• **What you should do**
According to the web page of the mathematics Ph.D. student, who is the student's dissertation advisor?

• **Passage for review**
-- Opening Marker --
Keefe San Agustin

Ph.D student, Mathematics

116 Goldsmith, Department of Mathematics, Brandeis University Email address: syzygy@br-.edu

Teaching, Fall 2009: MATH 10a Techniques of Calculus log-on required

Research Interests: Algebra, Geometry and Topology.

More specific interests include the mapping class group, operads, matroids, manifold bundles, dessins d'enfants, braid groups and configuration spaces.
One of the ways these are all related is through the work of Kiyoshi Igusa, who is my dissertation advisor.

A seminar I organized: Grothendieck's theory of Dessins d'Enfants
Talks:
(1) From Matroids to Manifold Bundles and The Mapping Class Group In unpublished work and private communication, Kiyoshi Igusa has defined a "category of oriented matroids". There are several strong motivations for this and the one I want to focus on here is a series of implications regarding the mapping class group of surfaces. This talk outlines the current state of affairs on this front. We define the category of regular oriented matroids and examine its homotopy type and cohomology for low rank. We then change course and give a brief outline of the Igusa-Klein higher torsion invariants for smooth manifold bundles and relate these via the Riemann zeta function to the Miller-Morita-Mumford classes for the mapping class group of punctured surfaces. Finally, we discuss the interdependence between all of these objects and end with a few facts and a few conjectures involving matroids, higher torsion classes in the Torelli group and the work of Soren Galatius on the homology of automorphism groups of free groups.
(2) Operads, A-infinity Algebras, Trees and Infinite Loop Spaces I'll give an anti-historical talk on the connections between the items of the title. This is just the preface to a very modern book, the end chapters of which have yet to be written. The stable mapping class group, Artin braids, some homological algebra, and the ubiquitous pictures of "little disks" and their homology will all make an appearance, but really this talk could alternatively be titled simply "The Associahedron" and we'll stick to the underlying simplicity that the definition of an operad brings to the picture. The primary thrust will be in presenting simple examples that act as advertisements for the further study of the viewpoint presented here. But for the number theorists in the crowd, I'll try to briefly explain the relevance of this set-up to the study, due to Grothendieck and, later, Kontsevich, of the absolute Galois group over the rationals via its "homotopical action" on a certain moduli space whose definition naturally involves an operad over an A-infinity algebra.
-- Closing Marker --
• **Entries shown**
-- Opening Marker --
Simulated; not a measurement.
{"formula": "MgZn2O3", "space_group": "Imm2", "property": "point defect", "of": {"defect": "F on O's site", "site": ["O", "2b", 0, 0.5, 0.7443]}, "method": {"name": "r²SCAN supercell at one k-point, searched from several starting structures in PBEsol, corrected for its size, and set against HSE06's band edges", "program": "VASP 6.6.1, with our DFT code for the band edges and the permittivity, and pydefect 0.10.1 for the correction"}, "notes": ["Charges from +1 to −1 were calculated, in a supercell of 54 atoms whose images lie 9.6 Å apart. There, at one mean-value k-point, away from Γ, VASP relaxed twelve defect structures with PBEsol, and then, with r²SCAN, the best at each charge that the defect held. A relaxation stops, often at its first step in the second functional, once it is predicted to gain under 4 meV more in the first or 8 meV in the second, and that gain is counted. One that runs out of steps may have up to 50 meV left. The size correction (after Kumagai and Oba) uses a static permittivity of 7.5 to 7.8 by axis. Of two sites it is on the one that is lowest at a charge of +1, by 0.05 eV in PBEsol. Its other charges were started only there, and on another site its levels may differ.", "The remaining notes are on the crystal's structure and ground state.", "The gap of an oxide of Zn, Cd, In or tetravalent Sn in r²SCAN is often half the real one."], "caution": "Some of these results are doubtful; see the notes after them.", "values": {"host_band_gap_eV": 3.21, "stable_charges": [1, 0], "transition_levels": [{"charges": "+1/0", "above_valence_band_eV": 3.14, "below_conduction_band_eV": 0.06, "kind": "shallow donor"}], "formation_energy_with_fermi_level_at_valence_band_top_eV": {"+1": -1.9, "0": 1.24}, "formation_energy_with_fermi_level_in_mid_gap_eV": -0.3, "growth_for_these_energies": {"favours_the_defect": "most", "chemical_potentials_from_elements_at_0_K_eV": {"F": -4.42, "O": -3.27}, "in_equilibrium_with": ["the phases into which the crystal would decompose, in its place", "elemental Zn", "solid MgO from the Materials Project", "solid ZnO from the Materials Project", "solid MgF₂ from the Materials Project"]}}, "structure": {"cell": {"a": 3.231, "b": 9.662, "c": 4.536}, "sites": [["Mg", "2a", 0, 0, 0], ["Zn", "4d", 0, 0.3333, 0.9961], ["O", "2b", 0, 0.5, 0.7443], ["O", "4d", 0, 0.1656, 0.7481]], "relaxed_in": "r²SCAN", "starting_structure": "a calculated one from the Alexandria database"}, "ground_state": {"method": "r²SCAN", "program": "our DFT code", "energy_above_hull_meV_per_atom": 47, "magnetic_order": "none"}, "notes_on_the_results": {"notes": ["Aligned by the mean electrostatic potential, HSE06's valence-band top lies 0.91 eV below r²SCAN's, and its conduction-band bottom 0.31 eV above r²SCAN's, whose gap is 1.98 eV with the supercell's settings. Unless it is said below, a deep level stays put while those edges move, so its depth changes by that edge's shift.", "The level (+1/0) is shallow: no deeper state of its electron was found by a search that began in PBEsol, and a hydrogen-like model with a calculated band mass of 0.27 free-electron masses binds it by roughly 0.064 eV.", "At a charge of +1, it has 2 Mg at 1.99 Å and 2 Zn at 2.30 Å, where O had 2 Mg at 1.96 Å and 2 Zn at 1.97 Å.", "These energies put the crystal 47 meV per atom above its competing phases of other formulas, so it is taken as level with them, which narrows the chemical potentials' range or fixes them.", "At a charge of −1 the extra electrons spread widely from each of the search's usual starting structures that settled in PBEsol, whose conduction band lies too low. So four distorted starting structures were relaxed again at a k-point where that band lies 1.01 eV higher. The lowest structure that kept those electrons localised was relaxed in r²SCAN at the usual k-point, and kept them there too.", "With the Fermi level at the valence-band top, the formation energy is 6.03 eV at a charge of −1. By these runs that charge is never stable, and in a larger cell the defect may not keep it.", "F₂ and O₂ are taken as no richer than at 1000 K and 1 bar, and all else is at 0 K. With the Fermi level less than 1.90 eV above the valence-band top its energy is below zero, so it would form until it had pushed the Fermi level back.", "Only the nearest neighbours are listed, so longer bonds may be left out. HSE06 often makes so wide a gap too narrow, by a few tenths of an eV or, in the widest, by over 2 eV, so levels may lie further from one edge or both than is given, and one just inside the true gap may be missed. The edges' error also passes into the formation energies of charged states, and of those with a shallow or localised carrier."], "on_the_method": {"known_error": "Twenty donors' levels were 0.15 eV from measured ones on average, but the seven deeper than 0.1 eV were 0.4 off and the worst 1.4; formation energies were 0.5 eV off for Schottky and Frenkel pairs, nearly all in halides, and a like calculation of neutral oxygen vacancies was 0.8 eV off."}}, "run_times": {"this_property": ["Our DFT code, r²SCAN single point (6 atoms, 128 k-points): 6 s on 4 vCPUs (AMD EPYC).", "Our DFT code, HSE06 single point with band energies (6 atoms, 135 k-points, bands at 1 k-point): 20 s on 16 vCPUs (AMD EPYC).", "Our DFT code, r²SCAN single point with band energies (6 atoms, 243 k-points, bands at 4 k-points): 9 s on 4 vCPUs (AMD EPYC).", "Our DFT code, r²SCAN DFPT Γ-point phonons, permittivity and Born charges with their ground state (6 atoms, 192 k-points, further k-points of its own for the field's response): 48 s on 4 vCPUs (Intel Xeon 6975P-C).", "pydefect, finite-size charge corrections, 12 runs: 2 to 3 s each on 4 vCPUs (AMD EPYC), summing to 31 s.", "Its runs, timed or not, include those on the perfect crystal, and any on an element, but not those behind its hull of competing phases."]}}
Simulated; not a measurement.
{"formula": "MgHgS2", "space_group": "P3m1", "property": "band gap's change with temperature", "method": {"name": "the non-adiabatic theory of Allen, Heine and Cardona, with r²SCAN's electrons and harmonic phonons from displaced atoms in a supercell, and a learned potential's thermal expansion", "program": "VASP 6.6.1, with our DFT code for the Born charges, the electronic permittivity and the expansion's effect on the gap; UPET 0.3.1 for the learned potentials; phonopy 4.13.0 to test the phonons; and our own scripts for the force constants, the longest polar waves, Fröhlich's estimate and the expansion", "known_error": "In our tests on tetrahedral group IV, III–V and II–VI semiconductors, 12 slopes near 300 K were typically 12% off measurement, mostly too gentle, and 15 zero-point shifts 40% off (most against the values in Miglio et al., arXiv:2011.12765), mostly too large in size, but other crystals may err far more: in LiH the method missed nearly all of the gap's measured fall from 0 to 300 K."}, "notes": ["Each shift, and each change of the cell, is from the static crystal, whose atoms are at rest. A band edge's shift is positive upward in energy. The edges' wave vectors are the ground state's, and a real or warm crystal may order its valleys otherwise. Excitons, spin–orbit coupling and the phonons' anharmonicity are left out.", "The thermal expansion is by the quasi-harmonic approximation to first order, in the learned potential PET-OMAD, on a structure that the potential relaxed and DFT didn't. Its strains are put on the cell that is given, and DFT gives their effect on the gap.", "Such potentials' expansions are typically 10 to 20% off measurement, and sometimes far more, and they often err on which axis expands more.", "The phonons were calculated in one supercell, of 72 atoms and with one wave vector for its electrons, and interpolated to a mesh of 28×28×18, with a correction for longer polar waves.", "A broadening of the levels by 20 meV leaves the polar phonons' part of the slope unsure by about 20%, and usually too steep.", "The interpolation has the atoms' dipoles but not their quadrupoles, which overstates the piezoelectric coupling to sound, and can steepen the gap's fall by a few hundredths of a meV/K.", "With Hg, spin–orbit coupling can change an edge and its shift.", "The real gap of some compounds of Hg widens with warming. If this is such a crystal, even the slope's sign may be wrong. After our tests, and with our DFT code, this method gave PbTe +0.03 meV/K in all and −0.08 at a fixed lattice, against a measured +0.3 to +0.5 (quoted in arXiv:1809.02643).", "Fröhlich's binding, αħω, is what the field of the polar phonons alone would give a carrier at its band edge, and is only for comparison. Its mass is the square of the mean of √m over directions and over the edge's bands, a polar phonon's energy from the edge.", "The gap at 300 K is the ground state's gap without spin–orbit coupling plus the shift, so it has that gap's error."], "caution": "Some of these results are doubtful; see the notes after them.", "values": {"slope_at_300_K_meV_per_K": -0.31, "zero_point_shift_meV": -108, "shift_at_300_K_meV": -162, "change_from_0_to_300_K_meV": -54, "band_gap_at_300_K_in_r²SCAN_eV": 1.0, "by_vibrations_at_a_fixed_lattice": {"slope_at_300_K_meV_per_K": -0.29, "zero_point_shift_meV": -95, "shift_at_300_K_meV": -148}, "by_thermal_expansion": {"slope_at_300_K_meV_per_K": -0.03, "zero_point_shift_meV": -13, "shift_at_300_K_meV": -14}, "valence_edge_at_a_fixed_lattice": {"at": "Γ", "slope_at_300_K_meV_per_K": 0.2, "zero_point_shift_meV": 60, "shift_at_300_K_meV": 99}, "conduction_edge_at_a_fixed_lattice": {"at": "Γ", "slope_at_300_K_meV_per_K": -0.09, "zero_point_shift_meV": -36, "shift_at_300_K_meV": -49}, "frohlich_coupling": {"hole": 1.8, "electron": 0.77}, "frohlich_binding_meV": {"hole": 55, "electron": 23}, "frohlich_mass_m_e": {"hole": 0.87, "electron": 0.15}, "mean_electronic_permittivity": 5.7, "mean_static_permittivity": 11.4, "mean_polar_phonon_meV": 30, "mean_phonon_meV": 24, "rms_displacement_along_one_axis_pm": {"Mg": {"0 K": 6.1, "300 K": 12.8}, "S": {"0 K": 5.5, "300 K": 13.1}, "Hg": {"0 K": 4.8, "300 K": 18.4}}, "volume_change_in_a_learned_potential_percent": {"0 K": 0.53, "300 K": 0.57}, "axes_change_at_300_K_in_a_learned_potential_percent": {"a": 0.21, "c": 0.14}}, "structure": {"cell": {"a": 4.108, "c": 6.66}, "sites": [["Mg", "1a", 0, 0, 0], ["Hg", "1b", "1/3", "2/3", 0.4892], ["S", "1a", 0, 0, 0.6309], ["S", "1b", "1/3", "2/3", 0.105]], "relaxed_in": "r²SCAN", "starting_structure": "a calculated one from the Open Quantum Materials Database"}, "ground_state": {"method": "r²SCAN", "program": "our DFT code", "energy_above_hull_meV_per_atom": 40, "band_gap_eV": 1.16, "band_gap_with_spin_orbit_eV": 1.13, "magnetic_order": "none"}, "notes_on_the_results": {"notes": ["A second learned potential, PET-MAD, gives its own expansion, likewise of a structure that it relaxed, which moves the gap by −12 meV at 0 K and −14 meV at 300 K, with a slope of −0.029 meV/K.", "Halving that mesh moves the shifts at 0 and 300 K by 15 and 1 meV, and the slope by 0.07 meV/K, so they are rough.", "Hg moves so far that anharmonicity, which is left out, probably matters at 300 K.", "In VASP's runs for the vibrations, the gap between the wave vectors of the ground state's edges is 1.16 eV before any shift.", "The remaining notes are on the crystal's structure and ground state.", "Another structure of this formula, one from Alexandria in space group Pna2_1, lies 5 meV per atom below the crystal.", "Without spin–orbit coupling, a narrow gap in r²SCAN of a compound of Sb, Te, Hg or Tl can be too wide as well as too narrow."]}, "run_times": {"this_property": ["Our DFT code, r²SCAN single point, 8 runs (4 atoms): from 4 s (288 k-points) to 10 s (450 k-points) on 4 vCPUs (AMD EPYC), summing to 65 s.", "Our DFT code, r²SCAN DFPT permittivity and Born charges with their ground state (4 atoms, 288 k-points, 1,125-point k-mesh for the density and further k-points of its own for the field's response): 47 s on 4 vCPUs (AMD EPYC).", "The learned potential PET-OMAD, relaxation, and quasi-harmonic phonons in supercells (4-atom unit cell): 1.8 min on 4 vCPUs (AMD EPYC).", "Our DFT code, r²SCAN single point with band energies, 7 runs (4 atoms, 144 k-points, bands at 46 k-points): 8 to 10 s each on 4 vCPUs (AMD EPYC), summing to 64 s.", "The learned potential PET-MAD, relaxation, and quasi-harmonic phonons in supercells (4-atom unit cell): 2.1 min on 4 vCPUs (AMD EPYC)."]}}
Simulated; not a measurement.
{"material": "amorphous C₆₅B₁₈N₁₇ at 2.546 g/cm³", "nominal_atomic_percent": {"B": 18.0, "C": 65.0, "N": 17.0}, "how_its_cells_were_made": "Learned potentials (NEPs) cooled 6 melts of about 101 atoms (starting temperature 4300 to 5000 K) at 11 to 40 K/ps, at the stated density. Of several coolings of each, the amorphous one of lowest energy was annealed by the learned potential PET-MAD. The amorphous ones were 3 from NEP89. VASP, in r²SCAN+rVV10 without spin, then relaxed each glass's atoms at 0 K. Springs hindered gas molecules from forming while it was hot. The density is an input. So fast a quench leaves far more dangling bonds than a real film has, and the composition may really crystallise or unmix.", "cell": "Number 2 of 3. One cell's values scatter about the glass's.", "atoms_in_the_cell": {"B": 19, "C": 66, "N": 17}, "structure": {"method": "A learned potential's quench, last relaxed in r²SCAN+rVV10 by our DFT code.", "cubic_cell_side_angstrom": 9.307, "positions_angstrom": {"B": [[7.19, 8.53, 8.27], [5.44, 5.75, 2.04], [0.42, 8.56, 8.25], [4.74, 1.48, 1.83], [4.79, 3.74, 0.72], [7.56, 0.37, 2.8], [0.73, 0.32, 1.43], [7.64, 4.81, 2.79], [8.32, 2.77, 9.05], [7.05, 2.5, 1.82], [2.64, 8.23, 6.88], [5.18, 5.23, 4.67], [8.07, 8.5, 6.19], [6.68, 2.45, 3.93], [8.49, 8.34, 1.12], [4.84, 3.66, 3.12], [4.48, 2.28, 5.17], [5.93, 1.98, 8.87], [6.04, 8.1, 1.05]], "C": [[4.88, 0.89, 0.33], [5.89, 5.41, 7.55], [2.52, 1.76, 0.37], [2.43, 1.81, 6.91], [8.39, 5.43, 6.91], [6.61, 5.58, 5.16], [3.46, 0.44, 3.9], [6.03, 2.02, 7.27], [0.12, 5.47, 5.88], [8.69, 8.49, 4.69], [0.32, 2.73, 6.94], [0.95, 3.45, 1.69], [4.43, 5.4, 7.08], [1.82, 5.33, 3.01], [1.48, 5.64, 0.62], [2.57, 6.57, 0.71], [2.29, 4.42, 3.99], [1.78, 2.59, 2.44], [0.92, 5.5, 8.62], [4.84, 8.11, 2.92], [1.24, 4.85, 1.8], [3.79, 8.47, 1.89], [2.65, 4.99, 5.33], [4.83, 1.79, 6.59], [7.37, 8.5, 3.87], [1.7, 7.64, 4.04], [4.04, 5.1, 5.73], [5.92, 7.25, 2.36], [8.36, 2.64, 7.5], [3.09, 1.99, 4.53], [4.84, 8.86, 4.03], [0.37, 2.93, 0.47], [3.41, 6.74, 8.92], [3.31, 5.76, 7.9], [1.47, 2.4, 9.07], [7.53, 2.12, 5.24], [0.05, 0.46, 4.76], [2.43, 3.04, 3.6], [7.75, 5.52, 9.3], [6.34, 5.37, 8.93], [6.55, 8.58, 6.05], [1.47, 2.4, 7.69], [8.88, 1.76, 4.99], [7.26, 7.17, 3.15], [2.21, 6.75, 3.04], [2.16, 1.25, 1.75], [2.25, 8.93, 4.33], [6.11, 8.7, 4.78], [1.56, 5.3, 6.22], [9.01, 6.1, 4.64], [2.8, 7.28, 1.91], [3.43, 0.59, 2.39], [0.62, 2.42, 5.62], [4.74, 8.14, 7.5], [4.67, 8.67, 0.59], [1.92, 5.49, 7.58], [8.79, 5.47, 8.31], [0.35, 7.37, 4.41], [7.62, 5.93, 4.11], [3.8, 1.68, 8.93], [1.96, 1.73, 5.52], [1.42, 0.45, 5.01], [7.27, 2.38, 6.62], [7.97, 5.76, 1.49], [6.96, 5.49, 6.53], [3.69, 1.58, 7.41]], "N": [[7.43, 3.44, 2.86], [8.43, 8.55, 7.55], [6.03, 8.49, 7.34], [4.29, 7.79, 8.78], [1.53, 8.47, 7.43], [3.93, 8.13, 6.48], [5.34, 2.96, 4.29], [7.09, 2.5, 0.39], [5.44, 5.08, 0.73], [4.63, 2.99, 1.92], [8.22, 6.99, 1.97], [4.58, 3.02, 8.84], [7.2, 8.44, 0.35], [6.51, 1.37, 2.63], [0.45, 8.63, 0.37], [4.96, 5.08, 3.2], [8.8, 0.26, 2.13]]}}, "density": {"method": "It's an input.", "g_per_cm3": 2.55}, "pressure": {"method": "The static pressure at that density, in r²SCAN+rVV10 by our DFT code.", "known_error": "It was within 1.5 GPa of VASP's in 19 films. It depends on the quench, and isn't a prediction of a deposited film's stress.", "gpa": 0.2}, "thermal_conductivity": {"method": "Calculated by the harmonic theory of Allen and Feldman, in r²SCAN+rVV10 without spin, by our plane-wave PAW DFT code. That relaxed the cell's atoms again at its volume, to 0.003 eV/Å, and found its force constants by perturbation theory, at 500 eV and the k-point (¼, ¼, ¼). They were interpolated to 4×4×4 wavevectors. The long-ranged forces of the Born charges are left out in this cell, where the filled and empty levels at that k-point, which may be a defect's, lie within 0.5 eV, and the levels there are smeared by 0.05 eV. A mode's diffusivity sums its couplings to the others by the heat flux, and we gave that sum's delta function a Gaussian's standard deviation of 2.5 meV, which is four spacings of the lower half of the modes. The modes have Bose–Einstein statistics, and the structure is frozen at every temperature. Anharmonicity, the long free paths of sound waves, any electrons' heat and a film's interfaces are left out.", "known_error": "It failed its check, and can read far too low. For 17 films of silicon nitride, silicon and carbon at room temperature, it gave a median 0.7 of the measured value, and 0.4 to 1.0 for eight in ten. It told them apart no better than one constant does. Hydrogenated silicon came out at a third of the measured value, and a bulk diamond-like carbon at under a tenth. Three carbon films read 0.8 to 1.5 at room temperature, and 0.4 to 0.9 at 100 K.", "cautions": ["Some of these results are doubtful; see the notes after them."], "at_300_k_w_per_m_k": 1.99, "along_x_y_and_z_at_300_k_w_per_m_k": [2.38, 1.17, 2.41], "by_temperature_w_per_m_k": {"100 K": 0.478, "150 K": 0.872, "200 K": 1.28, "250 K": 1.66, "300 K": 1.99, "400 K": 2.49, "500 K": 2.83, "600 K": 3.06}, "notes_on_the_results": {"cautions": ["In this cell, halving or doubling the Gaussian changes the value at 100 K by 23%."]}}, "notes_on_the_results": {"remarks": ["3 of the 6 melts ended with crystallites or stacked layers, and are left out."]}, "run_times": ["r²SCAN+rVV10 relaxation, perturbation theory and Allen–Feldman sums in our DFT code (102 atoms): 341 s on 16 vCPUs (AMD EPYC)."]}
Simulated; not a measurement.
{"formula": "Sr4AuGa3", "space_group": "Pmm2", "property": "optical response and colour of a metal", "method": {"name": "r²SCAN", "program": "dft", "known_error": "In our tests on 21 metals, its reflectance near 633 nm missed the measured one by 4 percentage points in the median, but by 19 to 28 in copper, TiN and AuAl₂, and in an earlier test by 38 in VN."}, "notes": ["The spectrum is that of independent particles, without local fields or spin–orbit coupling. The free electrons' damping isn't calculated, but taken as 0.1 eV. The transitions between bands are smeared by 0.1 eV, and their lifetimes, which would smooth peaks and dips, are left out.", "A reflectance is a flat surface's at normal incidence, and the colour is that of its mirror reflection in daylight. They and ε are means over polarisations. The film is free-standing and has that mean ε, and the sunlight is AM1.5G. The sphere is far smaller than the wavelength, and a value for a range is a mean over photon energy.", "The lowest plasmon is taken as the first energy at which ε₁ rises through zero with an ε₂ under 2, or under 5 if that zero is sharp. The strongest peak of energy loss can lie far higher. Over 8 eV ε₁ often grazes zero, so the plasmon can be many eV wide, and another zero could have counted. Its energy hasn't been tested against measurement."], "structure": {"cell": {"a": 4.473, "b": 4.842, "c": 11.381}, "sites": [["Sr", "1a", 0, 0, 0], ["Sr", "1b", 0, 0.5, 0.4978], ["Sr", "1c", 0.5, 0, 0.7146], ["Sr", "1d", 0.5, 0.5, 0.2125], ["Au", "1a", 0, 0, 0.2963], ["Ga", "1b", 0, 0.5, 0.7969], ["Ga", "1c", 0.5, 0, 0.4109], ["Ga", "1d", 0.5, 0.5, 0.9158]], "relaxed_in": "r²SCAN", "starting_structure": "a calculated one from the Alexandria database"}, "values": {"unscreened_plasma_energy_of_free_electrons_eV": 2.88, "least_unscreened_plasma_energy_over_polarisations_eV": 1.52, "polarisation_of_plasmon_and_onset": "along a", "lowest_plasmon_eV": 10.54, "interband_onset_eV": null, "reflectance_percent": {"450 nm": 45, "550 nm": 43, "633 nm": 50, "650 nm": 51}, "permittivity_at_633_nm": {"ε1": -3.5, "ε2": 9.9}, "interband_ε2": {"0.5 eV": 58, "0.75 eV": 31, "1 eV": 20, "1.25 eV": 15, "1.5 eV": 17, "2 eV": 9.5, "3 eV": 5.7, "5 eV": 5.0}, "plasmonic_quality_−ε1/ε2_at_633_nm": 0.35, "colour_CIELAB": {"L*": 72, "a*": 5, "b*": 0, "C*": 5}, "sunlight_absorbed_by_an_opaque_piece_percent": 46, "daylight_through_a_10_nm_film_percent": 45, "width_of_hyperbolic_range_eV": 0.0, "absorption_of_a_small_sphere_in_water_um2_per_um3": {"400 to 700 nm": 28, "700 to 1350 nm": 8.9}, "mean_interband_ε2_from_800_to_2500_nm": 25}, "ground_state": {"method": "r²SCAN", "program": "dft", "energy_above_hull_meV_per_atom": 46, "magnetic_order": "none"}, "notes_on_the_results": {"notes": ["The free electrons' plasma energy is 2.88 eV (3.6 along a, 3.1 along b and 1.5 along c). The plasmon is given for light polarised along a, where the crystal conducts best. With the transitions between bands, the lowest plasmon lies at 10.54 eV, where that polarisation's ε₁ rises through zero and ε₂, with the free electrons' part, is 0.48. By axis, the lowest plasmons are: none under 8 eV along a, none under 8 eV (a zero at 1.90 eV is too damped) along b and 3.38 eV (a zero at 0.15 eV is too damped) along c.", "For light polarised along a, the ε₂ of the transitions between bands is already over 1 at 0.3 eV, the lowest energy that is looked at, so no onset is given. A clear window, in which it stays under 1 just above the plasmon, is looked for only where the plasmon lies under 5 eV.", "At 633 nm, by axis, ε is −6.7 + 7.5i along a, 0.46 + 5.5i along b and −4.2 + 17i along c. Depending on the polarisation, it reflects 62% along a, 31% along b and 56% along c, a contrast of 31 points.", "The absorption of a small sphere of it in water has no strong, clear peak between 0.5 and 5 eV, but rises to 79 μm² per μm³ by 5 eV. The sphere's plasmon needs ε₁ near −3.5 and a small ε₂.", "From 1.91 eV to 5.44 eV, ε₁ is negative for one polarisation and positive for another, and that is the widest of several such stretches. But to count as hyperbolic it has to be larger in size than ε₂ in both, and no such range is 0.05 eV wide. Within that stretch it comes nearest at 3.44 eV, where ε is −2.6 + 4.0i along a, 2.8 + 5.3i along b and 0.93 + 5.0i along c."]}, "run_times": {"this_property": ["r²SCAN single point with independent-particle optics (8 atoms, 252 k-points, 126-point k-mesh for the optics, 138 bands, k·p interpolation between the k-points): 2.2 min on 4 vCPUs (AMD EPYC)."]}}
-- Closing Marker --
• **Solution to the exercise**
Kiyoshi Igusa